The reality is that deer are like any other creature and they will expand their population to the extreme limits of their habitat. The deer population in the vicinity of Blue Jay Barrens has been steadily increasing for several decades. I have concerns about how some deer activities will affect my management efforts. Some of the more visible signs, like the thrashing given this Autumn Olive shrub, don’t really concern me. It’s some of the more subtle influences that are generating potential long term problems.

Some people feel that I’m becoming too critical when I show concern over a deer’s hoofprint. This is a very common sight. Deer have created a trail down the hillside. A strip of ground has been compacted by the actions of the traveling deer, creating a long depression with a lot of bare ground. Flowing water follows these trails and deepens them through the process of erosion until a large gully is created. The trail shown here is relatively new. A sliding deer hoof has plowed soil and debris into a low dam that can divert the water from the trail onto a steep hillside to the right. The result could be a gully running down the hillside to the creek.

As part of their territorial marking activities, male deer paw and dig the soil to produce bare spots. Disturbed soil is a prime location for the germination of seed from invasive plant species. Canada Thistle, Johnson Grass, Teasel, Honeysuckle, Multiflora Rose and Autumn Olive are a few of the common invaders that would thrive in this situation. Scattered throughout this disturbed soil are several Red Cedar fruits. Even though they are unlikely to sprout unless passed through a bird’s gut, they illustrate how seeds can fall into areas like this and easily become incorporated into the loose soil. I’ve eliminated more than one invasive plant infestation that began in sites just like this.
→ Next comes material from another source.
Simulation summary

At the optB88-vdW level, a Mo-for-Hf substitution (site 2 of 2) in Hf2Zr2WC5 [R3m, no. 160] (1 out of 6) (remark: doubtful: the cells may differ in a second way, such as a distortion that only some of them made, so their differences needn't come from the stated change) shows a density of states within about 0.4 eV of the Fermi level of 0.264 states/eV per atom. At the r²SCAN level, a neutral N-on-C antisite (next to 3 Hf and 3 V) in Hf5VC2N4 [P3m1, no. 156] (simulation box of 48 atoms) (remark: doubtful) shows a mean outward shift of the defect site's first shell of neighbours of 0.070 Å. According to HSE06, HfNb2WSi2 [Fmm2, no. 42] has a density of states within about 0.4 eV of the Fermi level of 0.476 states/eV per atom. According to LDA, the neutral Ag vacancy (next to 9 Ag and 3 Cu) in Ag3Cu2 [R-3m, no. 166] (simulation box of 35 atoms) has a density of states within about 0.4 eV of the Fermi level of 0.288 states/eV per atom. According to HSE06, the (11-20) surface of NdTlS2 [R-3m] (4.1 Å film) (remark: doubtful: this k-mesh is coarse for a metal) has an ionization energy of 5.5 eV. Experiment gives AgInSe2 (I-42d) a formation enthalpy of -241.8 kJ/mol, or -0.6265 eV/atom. According to PBEsol, AgInSe2 [Pna21, no. 33] has a formation energy of -0.4 eV/atom. According to HSE06, the (11-20) surface of RuCoNi2 [P-6m2] (3.8 Å film) (remark: doubtful: the run may have ended in a false, metastable or unconverged electronic or spin state) has a work function of 4.2 eV. According to PBEsol, Ba2PtAl2 [R-3m] has a lattice constant a of 4.295 Å, a lattice constant c of 30.25 Å, a density of 5.397 g/cm³, a mean distance to the nearest neighbour of 2.882 Å and a shortest distance between two atoms of 2.550 Å. Experimentally, ScBiO3 (C2) has a volume of 13.73 Å³/atom (diffraction). At the r2SCAN+D3(BJ)-ATM level, ScBiO3 [Pnma, no. 62] shows a volume of 13 Å³/atom. At the r²SCAN level, a neutral Si vacancy in LaCu6Si2 [P4/mmm] (36-atom cell) shows a mean outward shift of the defect site's first shell of neighbours of 0.024 Å and a largest shift of a host atom of 0.103 Å. At the PBEsol level, an Au-for-Pt substitution in Fe6CoPt [I4/mmm, no. 139] (1 out of 4) shows a lattice constant a of 5.761 Å, a lattice constant c of 5.741 Å, a mean distance from the doped site to its 8 nearest neighbours of 2.510 Å and a change in volume per atom of 0.466 %. According to r²SCAN, a sheet of Sr2TeBr2 [R-3m] (1 layer) has an electron affinity of 2.8 eV. According to HSE12s, the (10-11) V2Pd2C surface [R-3m, no. 166] (t_film = 7.3 Å) (remark: doubtful: it includes the strain energy of another functional's geometry) has a surface energy of 1.9 J/m2. At the r²SCAN level, the (110) fluorite-type BaF2 surface (t_film = 4.3 Å) shows an electron affinity of 0.5 eV. According to PBEsol, the (100) surface of HfTi4MoN6 [C2/m] (4.5 Å film) has a work function of 3.6 eV. According to PBEsol, DyY3Ni2Ge6 [P6/mmm, no. 191] has a formation energy of -0.8 eV/atom. According to N12-SX, the (010) surface of Si5CGe4 [Cm] (5.6 Å film) (remark: doubtful: this k-mesh is coarse for a metal) has a work function of 4.9 eV. At the r²SCAN level, the (100) surface of TaFe2Pt [I-4m2] (3.7 Å film) (remark: doubtful: it includes the strain energy of another functional's geometry) shows a surface energy of 2.7 J/m2. At the HSE06 level, Pt3NiAl4 [P4/mmm] shows a density of states within about 0.4 eV of the Fermi level of 0.292 states/eV per atom. According to HSE06, the (010) InGa2Sb3 surface [C2221, no. 20] (t_film = 9.4 Å) (remark: doubtful: it includes the strain energy of another functional's geometry) has a surface energy of 0.3 J/m2. At the AM05 level, Hf substituting for Al in B2 NiAl [Pm-3m] (12.5% Hf) shows a density of states within about 0.4 eV of the Fermi level of 0.492 states/eV per atom. At the mBEEF level, BaPt2As2 [I4/mmm] shows a density of states within about 0.4 eV of the Fermi level of 0.442 states/eV per atom. According to optB88-vdW, MgAgInSe3 [Cm, no. 8] (remark: doubtful: the gap is so narrow that the bands may be inverted) has a mean electron effective mass of 0.09 m_e. At the PBEsol+D3(BJ) level, an atomically thin sheet of SbSeCl [R-3m, no. 166] (number of layers: 2) shows a mean electron effective mass of 0.17 m_e. According to EV93, S substituting for Cl in Rb2AuCl [R-3m] (1 in 7) has a net spin moment of the cell of 1.006 μB. According to PBEsol, a Bi-for-Se substitution in CuAlSeTe [I212121, no. 24] (1 out of 8) has a substitution energy of 2.2 eV. Experimentally, bulk TlGaSe2 (monoclinic, C2/c) has a band gap of 1.95 eV (indirect). At the LDA level, the (100) surface of TlGaSe2 [I4/mcm] (4.0 Å film) shows a theoretical band gap of 0.8 eV. According to r²SCAN, the (100) surface of Au4In2SnSb [I4/mmm] (5.6 Å film) has a mean distance to the nearest neighbour of 2.792 Å, a distance between the film's outermost nuclei of 2.980 Å and a shortest distance between two atoms of 2.746 Å. At the PBEsol level, a Pt-for-Ir substitution in TiIrCoAl [F-43m, no. 216] (1 out of 8) shows a substitution energy of 0.2 eV. At the r²SCAN level, the (10-10) ScAg3Zn2 surface [P63/mmc, no. 194] (t_film = 11.6 Å) shows a work function of 4.3 eV. At the LDA level, Sc5Bi [Cmmm, no. 65] shows a theoretical band gap of 0.0 eV. At the r2SCAN+SOC level, a neutral Zr-on-Ti antisite (next to 8 Si, 2 Ti and 2 Zr) in ZrTi3V2Si6 [Pm] (24-atom cell, from the pure elements) (remark: doubtful: it includes the strain energy of another functional's geometry) shows a formation energy of 0.2 eV.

Some native plant species thrive in areas of soil disturbance and a few of those are here at Blue Jay Barrens. In general though, the deer scrapes that I encounter lead to invasive plant infestations, physical destruction of plants, soil erosion and soil compaction. The effect of an ever growing deer population on the management of rare plants at Blue Jay Barrens is an evolving story. I hope there’s a happy ending somewhere in the future.


  1. As I read this, I wondered if you were talking about humans, rather than deer.

  2. Hi Katie. The difference is that I don't blame the deer for what they do.